[Text section — start]

Netgear R7800 exploration (IPQ8065, QCA9984)

Lucky you!

I switched off 802.11r, to see if its better, its not really better the STA does not get disconnected, but is unable to reach the internet for a while.
But I noticed this just after i changed the setting:

Mon Jul  6 15:42:30 2020 daemon.notice hostapd: wlan0: interface state DFS->ENABLED
Mon Jul  6 15:42:30 2020 daemon.notice hostapd: wlan0: AP-ENABLED
Mon Jul  6 15:42:30 2020 kern.info kernel: [71416.682067] IPv6: ADDRCONF(NETDEV_CHANGE): wlan0-2: link becomes ready
Mon Jul  6 15:42:30 2020 daemon.notice netifd: Network device 'wlan0' link is up
Mon Jul  6 15:42:30 2020 daemon.notice netifd: Network device 'wlan0-1' link is up
Mon Jul  6 15:42:30 2020 daemon.notice netifd: Network device 'wlan0-2' link is up
Mon Jul  6 15:44:14 2020 daemon.err hostapd: nl80211: NL80211_ATTR_STA_VLAN (addr=xx:xx:xx:xx:xx:xx ifname=wlan1-2 vlan_id=0) failed: -2 (No such file or directory)

Maybe thats the root cause of my issues,
Looks a bit like: https://bugs.openwrt.org/index.php?do=details&task_id=2286
Maybe there is just a bug with VLANs, but well then i have an issue either way...

Several users have reported issues with virtual inferfaces. Turn off the virtual and run just one SSID per radio frequency. For simplicity I would use a different SSID per radio frequency and see what your results are.

Seems like im not the only one to get that error... @ParanoidZoid got it as well...

I found a mistake in the lan bridging which may have caused some of the issues I had. I am now running the latest master now with 802.11k and v enabled, but without 802.11r (I guess something is not implemented right with VLANs). The result is that the roaming is now really smooth. So im going to leave it like this for now (until the vlan 802.11r things get cleared up).

Thanks everybody for the help.

Ramon

I'm planning to push tsens support for ipq806x upstream and I'm testing some thing... I notice that there is an upstream driver that is almost identical to ours... So i'm asking here @hnyman how can i check if values output by this driver are correct?

Here is some output of the temp

root@OpenWrt:/# cat /sys/devices/virtual/thermal/*/temp
29897
29900
30022
29899
29903
29899
30021
30022
30022
30020
30021
root@OpenWrt:/# cat /sys/devices/virtual/thermal/thermal_zone0/temp
29897
root@OpenWrt:/# cat /sys/devices/virtual/thermal/*/temp
29897
29900
30022
29899
29903
29899
30021
30022
30022
30020
30021

They should be good or completely wrong?

If I remember right, @dissent1 backported/modified the upstream driver for us.

Values should be millicelcius, so 30000 = 30'C and sounds like a cold device right after boot. Normal values for should be around 50000-55000 for router in light use.

Please check the discussion in the thread below and the PRs linked there (for pointers how our driver is related to the upstream one)


Thx for the data.

[Text section — finish]

__What you are asked to do__:
Do these statements agree with the Netgear R7800 thread above? Answer yes or no for each and quote the words that decide it.
1. Ramon discovered an error in the LAN bridging.
2. Ramon ends up running the latest master with 802.11r turned on.
3. Normal temperature readings for a lightly used router are around 30000.

[Dataset excerpt — start]

["C", 0.6667, 0.6667, 0.2305], ["C", 0.8333, 0.0, 0.2305], ["C", 0.6667, 0.1667, 0.2305], ["C", 0.8333, 0.5, 0.2305], ["C", 0.0, 0.8333, 0.2305], ["C", 0.0, 0.3333, 0.2305], ["H", 0.1667, 0.6667, 0.2536], ["H", 0.3333, 0.0, 0.2536], ["H", 0.1667, 0.1667, 0.2536], ["H", 0.3333, 0.5, 0.2536], ["H", 0.5, 0.8333, 0.2536], ["H", 0.5, 0.3333, 0.2536], ["H", 0.6667, 0.6667, 0.2536], ["H", 0.8333, 0.0, 0.2536], ["H", 0.6667, 0.1667, 0.2536], ["H", 0.8333, 0.5, 0.2536], ["H", 0.0, 0.8333, 0.2536], ["H", 0.0, 0.3333, 0.2536], ["O", 0.3279, 0.741, 0.8553], ["Sc", 0.5721, 0.5492, 0.815], ["Sc", 0.3756, 0.3545, 0.9349], ["O", 0.1414, 0.1698, 0.9134], ["Nb", 0.5697, 0.5302, 0.6606], ["Nb", 0.2373, 0.3985, 0.7745], ["O", 0.9933, 0.022, 0.9649], ["Nb", 0.8857, 0.7301, 0.7015], ["O", 0.3121, 0.6531, 0.9643], ["O", 0.8056, 0.0405, 0.7686], ["O", 0.0078, 0.8688, 0.6754], ["Nb", 0.0229, 0.1594, 0.6538], ["O", 0.4335, 0.9222, 0.9101], ["O", 0.8377, 0.2961, 0.729], ["O", 0.2985, 0.1762, 0.8339], ["O", 0.0075, 0.0264, 0.6253], ["O", 0.5352, 0.3762, 0.788], ["O", 0.5404, 0.6025, 0.8519], ["O", 0.1238, 0.4787, 0.772], ["O", 0.658, 0.3166, 0.6239], ["Sc", 0.9928, 0.6816, 0.8923], ["O", 0.5002, 0.5059, 0.9643], ["O", 0.9916, 0.9365, 0.7931], ["O", 0.8438, 0.034, 0.6743], ["O", 0.7095, 0.6875, 0.6844], ["O", 0.1502, 0.3219, 0.6254], ["O", 0.0769, 0.3306, 0.6783], ["O", 0.5813, 0.4664, 0.9152], ["O", 0.1783, 0.8941, 0.8824], ["Nb", 0.9808, 0.1454, 0.9369], ["O", 0.0918, 0.2678, 0.7425], ["O", 0.2052, 0.6731, 0.6754], ["Nb", 0.1106, 0.1138, 0.8125], ["O", 0.8378, 0.34, 0.8006], ["O", 0.8091, 0.6613, 0.9645], ["O", 0.7718, 0.6333, 0.629], ["O", 0.0575, 0.2481, 0.8031], ["O", 0.6357, 0.3962, 0.84], ["Nb", 0.2158, 0.1905, 0.8744], ["O", 0.8463, 0.7323, 0.9077], ["Sc", 0.6112, 0.9201, 0.9328], ["O", 0.1971, 0.8349, 0.6258], ["O", 0.2241, 0.3563, 0.8641], ["O", 0.1435, 0.6375, 0.911], ["O", 0.6723, 0.1753, 0.6759], ["O", 0.6679, 0.8603, 0.6257], ["O", 0.1657, 0.3318, 0.9637], ["O", 0.2865, 0.154, 0.724], ["O", 0.8351, 0.1743, 0.9649], ["O", 0.6798, 0.7327, 0.7913], ["Nb", 0.3527, 0.9037, 0.8734], ["O", 0.511, 0.868, 0.6717], ["O", 0.1545, 0.1432, 0.6793], ["Sc", 0.4833, 0.197, 0.8188], ["O", 0.5814, 0.3731, 0.6749], ["O", 0.7823, 0.2872, 0.8643], ["Nb", 0.8274, 0.415, 0.8363], ["O", 0.836, 0.1571, 0.6262], ["Sc", 0.3467, 0.9985, 0.9424], ["Nb", 0.8214, 0.8801, 0.7708], ["O", 0.429, 0.1037, 0.7789], ["Nb", 0.1901, 0.992, 0.6981], ["O", 0.8338, 0.4727, 0.91], ["Nb", 0.4312, 0.2487, 0.7577], ["Sc", 0.3512, 0.5651, 0.851], ["O", 0.8559, 0.5392, 0.7003], ["O", 0.5835, 0.2932, 0.73], ["Nb", 0.3239, 0.8215, 0.6531], ["O", 0.2483, 0.2059, 0.7807], ["O", 0.5032, 0.9927, 0.9648], ["Nb", 0.7303, 0.3286, 0.7037], ["O", 0.3021, 0.4816, 0.9164], ["O", 0.9989, 0.4903, 0.9644], ["O", 0.6704, 0.8289, 0.9649], ["O", 0.184, 0.8535, 0.9635], ["O", 0.3431, 0.1677, 0.6253], ["O", 0.3731, 0.4232, 0.7446], ["O", 0.4803, 0.4933, 0.6242], ["Sc", 0.2289, 0.3211, 0.7091], ["O", 0.8199, 0.0298, 0.9171], ["Sc", 0.5053, 0.1898, 0.6487], ["Sc", 0.6207, 0.327, 0.8892], ["O", 0.6508, 0.1993, 0.9177], ["Nb", 0.8148, 0.3374, 0.9372], ["Sc", 0.9258, 0.2751, 0.7666], ["O", 0.5868, 0.7424, 0.9149], ["Sc", 0.1622, 0.4959, 0.6502], ["O", 0.8383, 0.8052, 0.7351], ["O", 0.3481, 0.1752, 0.9626], ["O", 0.3982, 0.4848, 0.6792], ["O", 0.3321, 0.6739, 0.6259], ["O", 0.3592, 0.4993, 0.8081], ["O", 0.9552, 0.5964, 0.8522], ["Nb", 0.6806, 0.0, 0.6531], ["O", 0.6916, 0.3431, 0.9663], ["O", 0.0468, 0.0626, 0.8516], ["O", 0.0967, 0.8386, 0.7223], ["O", 0.0171, 0.497, 0.6258], ["Nb", 0.6876, 0.66, 0.9316], ["O", 0.9934, 0.3316, 0.9227], ["O", 0.3386, 0.992, 0.6763], ["Nb", 0.1784, 0.524, 0.9356], ["O", 0.3925, 0.223, 0.8934], ["O", 0.5078, 0.0058, 0.6261], ["O", 0.4725, 0.0663, 0.851]]}, "definitions": "The barrier for holes is the channel's valence edge less the insulator's, and that for electrons is the insulator's conduction edge less the channel's. By our own rule, the glass's valence edge passes over one filled level for every 20 anions, which in oxides usually puts it 0.2 to 0.7 eV under the highest, and with nitrogen can put it further. Its conduction edge passes over up to as many empty levels that are spread over fewer than ten atoms.", "run_times": ["r²SCAN and HSE06 on the channel's crystal (8 atoms): 8 s on 16 vCPUs (Intel Xeon).", "melt, quench and vibrations of the glass with PET-MAD, 6 runs (99 atoms): 2,027 to 2,210 s each on 4 vCPUs (AMD EPYC).", "r²SCAN relaxation of the glass in the DFT code, 6 runs (99 atoms): 274 to 519 s each on 16 vCPUs (AMD EPYC, Intel Xeon).", "levels of the glass in the DFT code, once with HSE06 and twice with dielectric-dependent PBE0, 6 runs (99 atoms): 221 to 609 s each on 16 vCPUs (AMD EPYC, Intel Xeon).", "melt and quench of the insulator on the channel with PET-MAD, 10 runs (273 atoms): 717 to 2,547 s each on 16 vCPUs (AMD EPYC, Intel Xeon).", "r²SCAN relaxation of the stack in the DFT code, 10 runs (369 atoms): 213 to 732 s each on 16 vCPUs (AMD EPYC, Intel Xeon)."]}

[Dataset excerpt — finish]

__Answer box__:
1. Yes: "I found a mistake in the lan bridging".
2. No: "with 802.11k and v enabled, but without 802.11r".
3. No: "should be around 50000-55000 for router in light use".